**EXERCISE REQUIREMENTS:** Identify each line below that contains the word "room", and copy it out.

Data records
* PbCdSiS4 (Fdd2), temperature: 300: r2SCAN+rVV10 κ_L along c at room temperature (r2SCAN-BTE) 0.51 W/m-K
* Cs2Al2OSe3 (P-1), temperature: 300: r²SCAN κ_L along c at room temperature (r2SCAN-BTE) 0.82 W/m-K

DFT results

| Crystal | Symmetry | Case | experimental value | Functional | Calculated band gap [eV] |
|---|---|---|---|---|---|
| NbP | R3m | on the lattice of ZrP | unstrained NbP (non-centrosymmetric tetragonal, I41md): band gap = 0 eV (metallic, no gap) | GGA-PBEsol | 0.00 |
| CaAsN | P21/m | - | - | mTASK | 0.00 |
| Sc6BiSb2S3 | C2/m | - | - | HSE | 0.00 |
| Ba3Lu2O6 | No. 139 | - | - | HSE | 3.87 |
| NbRuMo2 | Imm2 | - | - | HSE12s | 0.00 |
| Ba2Hg3Ga | Pmm2 | on the lattice of Ba2Ag3Ga | - | HISS | 0.00 |
| Zn2NI | No. 194 | P = 0.5 GPa | - | HSE | 0.00 |
| CsRbK2ZnAs2 | No. 160 | - | - | HSE | 1.17 |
DFT results

HSE03 run on monoclinic Sr₂CaZr₃N₆ (space group C2/m) finished: volume = 14.1 Å³ per atom
GGA-PBEsol run on tetragonal AuB (space group I4/mmm) finished: volume = 14.1 Å³ per atom
r²SCAN run on cubic spinel zinc indate finished: volume = 12.7 Å³ per atom
HSE06 run on CuNiGe3O8 (space group Cm) finished: volume = 10.3 Å³ per atom
TPSS run on rhombohedral ScCoH₆ (space group R3̄m) finished: volume = 6.4 Å³ per atom
PET-MAD-S 1.6 (machine-learned potential) run on tetragonal BaCaIn₂Al₂Te₈ (space group P422), -1% (001) biaxial strain finished: volume = 35.2 Å³ per atom
GGA-PBEsol run on orthorhombic Sr₂CdO₃ (space group Immm) finished: volume = 15.4 Å³ per atom
PET-OMAD-S+D3(BJ) (machine-learned potential) run on trigonal ZnTe (zinc telluride) (space group P3̄m1) finished: volume = 25.6 Å³ per atom [observed: ZnTe (F-43m): volume 28.22 Å³/atom (diffraction)]
r²SCAN run on rock-salt magnesium selenide finished: volume = 20.4 Å³ per atom
r²SCAN+SOC run on monoclinic CsRbTlInTe₂ (space group Pm) finished: volume = 43.5 Å³ per atom
HSE06 run on IrB (space group P-6m2) finished: volume = 10.6 Å³ per atom
HSE06 run on tetragonal CaOsPtSi₂ (space group I4̄m2) finished: volume = 16.8 Å³ per atom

Within a mean-field microkinetic model on rev-vdW-DF2 (worse than guessing on published processes), the thermal Ir ALD process (precursor: Ir(CH2CHCHCH2)(C5H5), reactant: CH3OH, substrate: Ir(211)) (doses: 10 Pa for 2 s then 100 Pa for 10 s, with 5 s purges) (remark: this model missed its lab check; every site acts as a step edge in the model; the precursor already loosens a ligand as it lands; the model has no sink for the precursor's carbon, so any that stays limits growth; no growth of Ir, with solid C favoured; that may be false, as this functional puts deposition too far uphill) is found to have a net Ir GPC at 200 °C of 0.00 atoms/nm², a net Ir GPC at 300 °C of 0.00 atoms/nm² and a net Ir GPC at 400 °C of 0.00 atoms/nm².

**ANSWER:**
* PbCdSiS4 (Fdd2), temperature: 300: r2SCAN+rVV10 κ_L along c at room temperature (r2SCAN-BTE) 0.51 W/m-K
* Cs2Al2OSe3 (P-1), temperature: 300: r²SCAN κ_L along c at room temperature (r2SCAN-BTE) 0.82 W/m-K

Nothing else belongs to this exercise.